RE: EIGRP connection to backbone routers

From: Felice Russell (felicear@sbcglobal.net)
Date: Fri Jul 16 2004 - 13:23:10 GMT-3


1.) To limit the eigrp hellos
http://www.cisco.com/en/US/tech/tk365/tk207/technologies_tech_note09186a0080
093f0a.shtml

2.) to limit specific neighbor communications
neighbor (Enhanced IGRP)

To define a neighboring router with which to exchange routing information,
use the neighbor router configuration command. To remove an entry, use the
no form of this command.

neighbor ip-address

no neighbor ip-address
Syntax Description

ip-address
        

IP address of a peer router with which routing information will be
exchanged.

Defaults

No neighboring routers are defined.
Command Modes

Router configuration
Command History
Release
        
Modification

10.0
        

This command was introduced.

Usage Guidelines

This command permits the point-to-point (nonbroadcast) exchange of routing
information. When used in combination with the passive-interface router
configuration command, routing information can be exchanged between a subset
of routers and access servers on a LAN.

Multiple neighbor commands can be used to specify additional neighbors or
peers.
Examples

In the following example, Enhanced Interior Gateway Routing Protocol (EIGRP)
updates are sent to all interfaces on network 192.168.0.0 except Ethernet
interface 1. However, in this case a neighbor router configuration command
is included. This command permits the sending of routing updates to specific
neighbors. One copy of the routing update is generated per neighbor.

router eigrp 109

 network 192.168.0.0

 passive-interface ethernet 1

 neighbor 192.168.20.4

Related Commands
Command
        
Description

passive-interface
        

Disables sending routing updates on an interface.
http://www.cisco.com/univercd/cc/td/doc/product/software/ios122/122cgcr/fipr
rp_r/1rfeigrp.htm#wp1031261

And also as you mentioned:
When the passive-interface command is used in EIGRP, the router cannot form
neighbor adjacencies on the interface, or send or receive routing updates.
However, if you want the outgoing routing updates alone be suppressed but
the inbound updates continue to be received (and the routers still continue
to be neighbors), then use the distribute-list command as follows:

R1(config)#access-list 20 deny any

R1(config)#router eigrp 1
R1(config-router)#no passive-interface serial 0
R1(config-router)#distribute-list 20 out serial 0

However...will verfifying this information I found this:
Q. What does the neighbor statement in the EIGRP configuration section do?

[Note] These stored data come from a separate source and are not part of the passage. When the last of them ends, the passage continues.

First-principles data

compound & space group & system & method & remark & result & experiment \\
\hline
Pt4Cu5Al3 & P3m1 & - & DFT (PBEsol) & - & DOS within ~0.4 eV of EF 0.337 states/eV per atom & - \\
CaPt2ZnGa & No. 129 & - & AM05 & - & E_f -0.76 eV atom⁻¹ & - \\
CSe2 & No. 205 & at 0.5 GPa & HSEsol & - & computed band-gap energy 2.99 eV & - \\
ordered ScSbS0.5Te2.5 & - & free-standing 2D crystal & rev-vdW-DF2 & doubtful & electron affinity 4.40 eV & - \\
ordered CsCaAs0.25P0.25Sb0.5 & No. 39 & - & DFT (r2SCAN) & - & longest Cs bond length in the first coordination shell 4.719 Å & - \\
Pb3BiO6 & No. 148 & - & DFT (PBEsol) & - & DOS within ~0.2 eV of EF 0.125 states/eV per atom & - \\
NaAuSe2 & No. 12 & - & MACE-MPA-0 (machine-learned potential) & - & E_f -0.53 eV atom⁻¹ & - \\
stannite Cu2HgSnSe4 & I-42m & - & PET-OMAD-S (machine-learned potential) & - & atomic volume 24.1 Å³ per atom & volume = 24.25 Å³/atom (diffraction) \\
cubic quadruple perovskite SrMn7O12 & - & - & HSEsol & - & computed band-gap energy 0.00 eV & - \\
TiMnCoSn & No. 216 & - & BEEF-vdW & - & E_f -0.24 eV atom⁻¹ & - \\
FeCo5Ga4 & No. 123 & - & mTASK & - & DOS within ~0.2 eV of EF 0.338 states/eV per atom; spin polarization around the Fermi energy 35.09 %; largest local magnetic moment (spin contribution) 3.091 μ_B & - \\
V5AuC2 & No. 71 & - & DFT (PBEsol) & - & atomic volume 11.5 Å³ per atom & - \\
Pt3Si & Pm-3m & - & RPA@PBEsol & doubtful: it includes the strain energy of another functional's geometry & E_f -0.32 eV atom⁻¹ & Pt3Si (phase not stated): formation enthalpy = -211 kJ/mol (298 K) \\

    A. Although the neighbor command is accepted by the Cisco IOSR parser,
it should not be used. The neighbor statement does not behave as intended
and can have a negative effect on EIGRP neighbors.

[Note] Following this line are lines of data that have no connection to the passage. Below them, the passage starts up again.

DFT results

α-quartz SiO2 in #154, native oxygen interstitial next to a hydrogen interstitial, charge +1, atom: O with 1 H at 1.00 Å and 1 O at 1.46 Å, part of the defect by r2SCAN meta-GGA → ground-state Bader charge of O -0.61 e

DFT results

Nb21S8 in I4/m, at 600 K by r2SCAN → median v$_g$ of heat-carrying phonons along the κ$_{max}$ direction 2.2 km s⁻¹, τ$_{median}$ of heat carriers along the axis of largest κ 5.0 ps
compound & system & theory & remark & result \\
\hline
reaction Rh(hfac)* → Rh(CF3C(O)CC(CF3)O)* + H* on Rh(211) & hfac: hexafluoroacetylacetonate & RPBE//rev-vdW-DF2 & - & activation barrier relative to the adsorbed reactant 1.55 eV \\
O vacancy in the vicinity of the a-Al$_{2}$O$_{3}$/a-HfO$_{2}$ interface & 5.2 Å into the amorphous HfO2 from interface 2, at a site bonded to 4 Hf & HISS & one site in one model; the same calculation in HSE06 missed its lab check & effective Hubbard correlation energy U of the defect at charge 0 1.13 eV; effective Hubbard correlation energy U of the defect at charge -1 0.34 eV \\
Computed values

Calculations on the manganese cobalt silicide MnCoSi in P6₃/mmc, no. 194 with HSE06 (remark: doubtful: it includes the strain energy of another functional's geometry) yield a formation energy from the elements of -0.17 eV per atom.
With PBEsol, we obtain for ferroelectric LiTaO3 in R3c a formation energy from the elements of -2.76 eV per atom. In the lab, it shows a formation enthalpy of -1419.2 kJ/mol (hexagonal, 298 K).
With SevenNet-0 (machine-learned potential), we obtain for AgAuCu₂Co₂Sn₂ in Pmmm, no. 47 (2 + 2 superlattice) (remark: doubtful: it relaxed to a cell whose proportions differ from the given one's by over 8%) a formation energy from the elements of 0.12 eV per atom.
With HSE06, we obtain for TiCrMo₂C₂N₂ in P3m1, no. 156 (1 + 1 superlattice) a computed VBM–CBM gap of 0.00 eV.
Calculations on the Ta-Rh-Ni compound TaRh₂Ni in Amm2, no. 38 with r²SCAN-L (remark: doubtful: the average over energy may be far from the value at the Fermi level itself, and can even change the other way) yield a DOS within ~0.4 eV of EF of 0.722 states/eV per atom.
Calculations on Pd₂CuNiIn₄Bi₂ in P3m1, no. 156 (2 + 2 superlattice) with r2SCAN yield a DOS within ~0.4 eV of EF of 0.434 states/eV per atom.
With OFR2, we obtain for ordered Mo₀.₅W₀.₅BO₄ in P4̄, no. 81 (1 + 1 superlattice) (remark: doubtful: the cell isn't fully relaxed) a DOS within ~0.4 eV of EF of 0.240 states/eV per atom, a spin polarization ratio near the Fermi energy of 88.23 % and a maximum site-projected spin moment of 1.128 μB.
With r2SCAN, we obtain for Pt2InGaSi2 in P-4m2 (1 + 1 superlattice) a DOS within ~0.4 eV of EF of 0.311 states/eV per atom.
With SOGGA11, we obtain for the Nb-Mo-Ru compound NbMo₂Ru₃ in P6̄m2, no. 187 a DOS within ~0.4 eV of EF of 0.984 states/eV per atom.
With r2SCAN, we obtain for the Gd-Zr-Pd compound GdZr₂Pd₂ in I4/mmm, no. 139 a DOS within ~0.4 eV of EF of 0.780 states/eV per atom, a spin polarization ratio near the Fermi energy of 5.26 % and a maximum site-projected spin moment of 6.953 μB.
Calculations on HfNbSeSTe2 in P3m1 (1 + 1 superlattice) with r²SCAN+rVV10 yield a bulk elastic modulus of 33 GPa.
Calculations on CsKTlGaPb₂ in Pmm2, no. 25 (1 + 1 superlattice) with PBEsol yield a DOS within ~0.4 eV of EF of 0.340 states/eV per atom.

http://www.cisco.com/en/US/tech/tk365/tk207/technologies_q_and_a_item09186a0
08012dac4.shtml#ten

-----Original Message-----
From: nobody@groupstudy.com [mailto:nobody@groupstudy.com] On Behalf Of
Lord, Chris
Sent: Friday, July 16, 2004 8:39 AM
To: ccielab@groupstudy.com
Subject: EIGRP connection to backbone routers

I have come across several sample scenarios where, say, Rx is connected to a
backbone router and they run eigrp between them. You are then asked not to
send eigrp updates from your pod (Rx) to the backbone but you must be able
to recieve routes from the bb. Two different solutions seem to be
forthcoming:

1) Rx: router eigrp 10
        distribute-list 10 out e0/0

access-list 10 deny any

2) Rx: router eigrp 10
        eigrp stub receive-only

If we were faced with this in the lab, provided that no other specific
information was provided, do you think either solution could be used. Or
have I missed some subtle difference between the two approaches?